The World Bank has upgraded its growth forecast for sub-Saharan African economies, including Nigeria, to 3.8% for this year, driven by stable prices and easing monetary policies. This follows the Central Bank of Nigeria’s recent decision to cut interest rates from 27.5% to 27%. The bank’s biannual Africa Pulse report also upgraded growth forecasts for Ethiopia and the Ivory Coast, citing stabilizing foreign exchange and inflation rates.
Real incomes in the region are expected to grow at a faster rate this year and into the next two years, according to the report. However, the rebound is yet to gain strong momentum, following a decade of successive shocks. The report notes that growth will accelerate to an annual average of 4.4% in the next two years, up from an initial forecast of 4.3%.
The World Bank attributes the improved growth prospects to favorable conditions, including low inflation and stable currencies. The median inflation rate in the region is less than 4%, and most currencies have recovered from previous declines against the US dollar. Andrew Dabalen, chief economist for Africa at the World Bank, noted that these conditions are fueling a recovery in private consumption and investment.

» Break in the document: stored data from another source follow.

Computed values

Compound	Space group	Case	Theory	Remark	Result
Si(100)-(2×1), with one H on each dimer atom	-	etch step (*Si)2SiF2 + HF(g) → (*Si)SiF3 + *SiH (HF breaking the Si-Si back bond; once the site has reacted with 1 HF), 1.18 nm² cell	HSE06-D3(BJ)//r²SCAN+rVV10	not checked against measurements	binding energy of the reactant on the surface before reaction (negative if bound) -0.25 eV; ΔE$_{rxn}$ (separated reactants → product) -1.06 eV
TS of the ligand exchange HfCl$_4$(g) + SiH(CH$_3$)$_3$(g) → HfHCl$_3$(g) + SiCl(CH$_3$)$_3$(g)	-	on the singlet surface	ωB97X-D3(BJ)	-	magnitude of the imaginary vibrational frequency 116 1/cm; d(Hf–Si) of the additional bond between the reactants 3.14 Å; MBO of the extra Hf–Si bond between the two reactants 0.20; net charge of the first reactant fragment from Hirshfeld population analysis -0.09 e
NiAl	Pm$\bar{3}$m	free-standing 1.21 nm thick (110) film, 6 layers of atoms, upper face decorated with ordered chlorine adatoms at an areal density of 8.6 nm⁻²	PBEsol on rescaled r²SCAN geometries	this method missed its lab check on elements' work functions	(Φ$_{top}$ + Φ$_{bottom}$)/2 4.72 eV
NP-LaPdSn	-	crystal structure from r2SCAN, cell edges b, a, c in order of increasing length	DFT (PBEsol)	-	ballistic conductance per unit area across the (111) plane 0.399 ×10¹⁵ S/m²
acetic acid adsorbed on β-Si3N4(0001) with 6.0 F and 6.0 NH per nm²	-	coverage 0.67 per nm², intact	RPA+rSE@PBEsol//r²SCAN+rVV10	not checked against measurements	adsorption energy E$_{ads}$ (negative = exothermic) -0.63 eV
ion-pair production in the gas phase (e + Al(SiH$_3$)Cl → AlCl⁺ + SiH$_3$⁻ + e)	-	-	r²SCAN-D4//ωB97X-D3(BJ)	not checked against measurements	reaction threshold energy from thermochemistry at 0 K 8.90 eV
bare TiN(100)	-	O atom (bonded to C, and to Ti of the surface; O-C 1.22 Å, O-surface Ti 2.14 Å; one of 2 alike) of intact adsorbed tricarbonyl(2,3-dimethylbutadiene)ruthenium, coverage 0.86 per nm²	r²SCAN+rVV10	-	height above the topmost non-hydrogen atom of the adsorbate-free surface 2.1 Å
amorphous-phase Ga$_2$O$_3$	-	O atom (bonded to 3 Ga; 2.37 Å from the defect) at an O vacancy holding two H (charge 0; as two H on metals; the missing O was bonded to 4 Ga; nearest metals Ga at 1.8 Å, Ga at 2.1 Å, Ga at 2.2 Å, Ga at 2.3 Å and Ga at 3.2 Å)	r2SCAN meta-GGA	not checked against measurements; a learned potential made the glass; with the core hole its sign may differ	initial-state oxygen 1s core-electron binding energy minus its mean value in the film without defects -0.10 eV; ΔE$_B$(O 1s, initial state) with respect to the same site in the defect-free cell -0.37 eV
HfZrO4	Pc	vacancy of O next to a vacancy of O, polar orthorhombic phase, Hf and Zr in alternate (001) planes, charge +1, spin 1/2, on the O site with 1 Hf and 2 Zr at a mean 2.11 Å and the O site with 2 Hf and 2 Zr at a mean 2.19 Å, about C1 symmetry, nucleus: O with 2 Zr at 2.06 to 2.13 Å and 1 Hf at 2.15 Å, 2.13 Å from the atom with the most spin	DD-PBE0 on HSE06 geometries	-	Fermi contact hyperfine coupling a$_{iso}$ of ¹⁷O -7.31 MHz; oxygen-17 anisotropic hyperfine constant b, defined by A∥ = a + 2b -2.86 MHz; ¹⁷O C$_Q$ 0.86 MHz; spin density integrated over the atom's Voronoi cell 0.042 electrons
cleavage of the Si–N bond by aqueous OH⁻ in the Si(CH$_2$SiH$_3$)(OH)$_2$-NHSiH$_3$ cluster model of SiCN	-	3 additional explicit water molecules, 1 M etchant, associative mechanism	r²SCAN-D4/SMD//B3LYP-D4	this method missed its lab check; the change with temperature is unreliable; ωB97M-V's Si-N barriers are far below those from measured etch rates	lg(k/s⁻¹) per bond from Eyring theory at 80 °C and c(etchant) = 1 mol/L 2.6
Mg-Sn co-doped wurtzite AlN with 16.7% Mg and 16.7% Sn on the cation sites	-	stress-free, Al$_{32}$Mg$_8$Sn$_8$N$_{48}$ SQS supercell, one configuration, monodomain	r²SCAN+rVV10	this method missed its lab check	d33 6.9 pm/V; d31 -2.9 pm/V; d15 -3.9 pm/V; effective thin-film piezoelectric constant d33,f, clamped in plane, along c 5.02 pm/V
gas-phase reaction AlMe2(nBu) → AlMe2 + nBu	-	-	ωB97M-V//PBE0-D3(BJ)	not checked against measurements	bond dissociation enthalpy (BDE) at 298 K 340.2 kJ mol⁻¹; Gibbs free energy of reaction at 298 K and 1 bar 282 kJ mol⁻¹; Gibbs free energy of reaction at 500 K and 1 bar 242 kJ mol⁻¹; Gibbs free energy of reaction at 700 K and 1 bar 203 kJ mol⁻¹
tetragonal P42/nmc Hf$_{0.5}$Zr$_{0.5}$O$_2$ with Gd substituting 6.25% of the cation sites and charge-compensating vacancies on 1.56% of the O sites	-	+3% biaxial strain relative to the polar phase's (111) plane, lowest-energy orientation for this phase, one Hf$_{15}$Zr$_{15}$Gd$_2$O$_{63}$ SQS cell	DFT-LDA	the same calculation in r2SCAN+rVV10 missed its lab check; the tetragonal cell is distorted, and is tetragonal only on average	relative energy with respect to the ferroelectric Pca2_1 film -14.0 meV per formula unit
BaSn$_3$	P6$_3$/mmc	crystal structure from r2SCAN	r2SCAN meta-GGA	-	a-axis ρ₀λ figure of merit in the constant-mean-free-path approximation 50.2 ×10⁻¹⁶ Ω m²; (ρ₀λ)_c, constant mean free path 8.49 ×10⁻¹⁶ Ω m²; ρλ (constant λ, from direction-averaged σ) 19.0 ×10⁻¹⁶ Ω m²
4H-SiC	P63mc	O on C's site, on the 2b site with 4 Si neighbours at a mean 1.88 Å	DD-RSH-CAM	a further charge may be stable	highest stable charge q 2 e; lowest thermodynamically stable charge state 0.00 e
RhZn	Pm-3m	(110) top surface, current along [001], single crystal with fully diffuse surfaces	r²SCAN + a Boltzmann size-effect model	not checked against measurements; its bulk resistivity comes from a calculation that missed its lab check	ρ$_{film}$ (5 nm, 295 K) 11.2 uOhm cm; ρ$_{film}$ (10 nm, 295 K) 8.15 uOhm cm; ρ$_{film}$ (20 nm, 295 K) 6.39 uOhm cm
substitutional F on the O site at the 180° (11$\bar{2}$0) domain wall of LiNbO$_3$ (R3c)	-	Y domain wall, defect in charge state +1 at fractional (0.625, 0.875, 0.25) of the non-polar rhombohedral parent cell, 82 Å² of wall area per defect	r²SCAN+rVV10	not checked against measurements; uncorrected for its images' field, which can attract the wall	migration barrier for the domain-wall step through the defect, easier direction 0.115 eV; E$_b$ (wall step through the defect, harder direction) 0.262 eV; highest overall energy barrier for domain-wall motion past the defect in the easier direction 0.430 eV; overall activation energy for the domain wall to cross the defect, harder direction 0.449 eV
the gas-phase ion-pair formation e⁻ + RuO2F2 → RuOF2⁺ + O⁻ + e⁻	-	-	PBE0-D3(BJ)//ωB97X-D3(BJ)	not checked against measurements; a ground state's spin is unsure	reaction threshold energy from thermochemistry at 0 K 12.62 eV
180° DW on (11$\bar{2}$0) in wurtzite-type Al$_{0.833}$Lu$_{0.167}$N	-	armchair 180° wall, one random site decoration, 240 sites	HSE06 on r²SCAN+rVV10 geometries	not checked against measurements	domain wall energy 256 mJ/m²
a-In–Ga–Zn–O with cation ratio In:Ga:Zn = 5:1:6	-	O atom (bonded to 4 Zn; 2.89 Å from the defect) at interstitial H (charge -1; as H on metal; nearest metals Zn at 1.7 Å, In at 2.0 Å, In at 2.8 Å, In at 3.0 Å and Zn at 3.1 Å)	r2SCAN meta-GGA	such values missed their lab check; a learned potential made the glass; usually not the lowest form at this charge; the sign means little, as η is near 1	C_Q(¹⁷O) -0.64 MHz; electric field gradient asymmetry parameter 0.95
Cu$_2$O(100) with 5.6 bridging OH/nm² (model of native copper oxide)	-	reaction C6H6N* + H* → aniline at a full inhibitor layer of aniline (bound by aniline + OH* → C6H6N* + H2O; 4.2 per nm²), simulation cell cross-section 1.43 nm²	optB88-vdW//r²SCAN+rVV10	r2SCAN+rVV10 missed its lab check on layers' densities and losses	reaction energy before product desorption 1.32 eV; reaction energy after desorption of the gaseous product 3.17 eV; desorption energy E$_{des}$ of the gas-phase product 1.85 eV
monoclinic (P21/c) HfO2 with Y on 12.5% of the cation sites and compensating vacancies on 3.12% of the O sites, with the dopants filling adjacent cation planes in turn, normal to the polar phase's a axis	-	supercell of Hf$_{28}$Y$_4$O$_{62}$, σ$_{ij}$ = 0 for all components	HSE06 on r²SCAN+rVV10 geometries	not checked against measurements	offset of the highest occupied level from that of the polar Pca2_1 phase, aligned at the anions -0.05 eV; CBO with respect to the polar Pca21 phase, aligned at the anions -0.36 eV
zinc-blende ZnS(110), with one H2S for each top Zn, a third of them split into SH and H	-	C atom (in C6H18HfN3; bonded to 3 H and N; one of 6 alike) of the adsorbed product of the step S-H* + Hf(NMe2)4 → S-Hf(NMe2)3* + HNMe2, surface coverage 0.82 nm⁻²	HSE06 ΔSCF on r²SCAN+rVV10 geometries	its lab check passed, but had no case like this; the surface is metastable, as it has a lower form; the product may have lower forms	C 1s binding energy (referenced to the vacuum level of the adsorbate-free surface, calibrated to one measured line) 290.23 eV
C$_2$H$_3$O$_2$⁻ binding to [Co(H$_2$O)$_6$]³⁺ in water (giving [Co(C$_2$H$_3$O$_2$)(H$_2$O)$_5$]²⁺ + H$_2$O)	-	ligand, in any protonation state: acetate	PBE0-D3(BJ)/SMD//B3LYP-D4 with 12 explicit outer waters	the same calculation in ωB97M-V/SMD missed its lab check; the method's mean absolute error on like measurements is 2.2 log units	log K for binding at 25 °C 5.3
(213) twin boundary in WSi$_2$ with the C11b structure	-	-	r²SCAN + Landauer transport	this method missed its lab check on pure metals' clean boundaries; sensitive to the cell, as the crystal has few channels	resistance-area product 16.8 fΩ m²; 1 − T̄ (T̄ = mean electron transmission probability) 71.4 %; Landauer conductance divided by cross-sectional area 0.04257 ×10¹⁵ S/m²
W(CO)$_6$ on the bare (101) surface of anatase TiO$_2$	-	adsorbed without dissociation, 0.86/nm²	ωB97M-V//r²SCAN+rVV10	not checked against measurements	adsorption energy E$_{ads}$ (negative = exothermic) -0.93 eV
YSi	Cmcm	Y on Si's site paired with one Si vacancy	RPBE	not checked against measurements	E$_b$ for Si vacancy and Y on Si's site (positive = bound) 1.48 eV
wet-etch step in which aqueous OH⁻ breaks the SiH$_2$-Si bond on a Si(100)-like edge of the H-capped Si10 cage	-	3 additional explicit water molecules, 1 M etchant, associative mechanism	ωB97M-V/SMD//B3LYP-D4	this method missed its lab check	relative electronic energy of the product complex (separated reactants set to zero) -105.2 kJ mol⁻¹
Si$_2$N$_2$O	Cmc2$_1$	pair made of a C atom occupying a N lattice site and a N vacancy, charge +3, spin 1/2, about C1 symmetry, nucleus: Si with 1 O at 1.56 Å, 1 N at 1.64 Å and 1 C at 1.75 Å, 1.75 Å from the atom with the most spin	PBEsol on HSE06 geometries	-	spin density integrated over the atom's Voronoi cell 0.018 electrons
one Rh atom on free-standing pristine monolayer h-BN	-	-	HSE06+rVV10 on r²SCAN+rVV10 geometries	the same calculation in r2SCAN+rVV10 missed its lab check	binding energy at the most stable site, relative to the free atom (positive = bound) 0.95 eV; saddle-point energy for permeation relative to the free atom 5.41 eV
La/Al co-doped CaTiO$_3$ perovskite (3 La replacing Ca and 3 Al replacing Ti per 8 f.u.)	-	one quasi-random realization, no residual stress	DFT (PBEsol)	not checked against measurements; the perovskite cell's tilts and polarity may come from its cation order	E − 0.625 E(perovskite CaTiO$_3$) − 0.375 E(perovskite LaAlO$_3$) 51.9 meV per formula unit
the gas-phase oxidative addition WCp2 + CH3OH → WH(CH3O)Cp2	-	-	ωB97X-D3(BJ)	-	W Hirshfeld charge (product) 0.33 e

However, the regional economic outlook faces risks, including trade uncertainty, high debt burdens, and the need to create jobs for millions of young people entering the job market. The World Bank warns that fiscal consolidation efforts could curb the pace of recovery in some economies. The bank urged governments to focus on creating good jobs by improving the business environment and nurturing small and mid-sized firms.
The creation of jobs is a critical challenge for policymakers, with three-quarters of jobs in the region’s economies in the informal sector. Lack of employment opportunities has led to youth-led protests in several countries, including Kenya, Nigeria, and Madagascar. The World Bank emphasizes that solving these problems is crucial to avoid disruption and ensure economic stability. With the regional economy showing signs of recovery, policymakers must prioritize job creation and economic growth to ensure a sustainable future.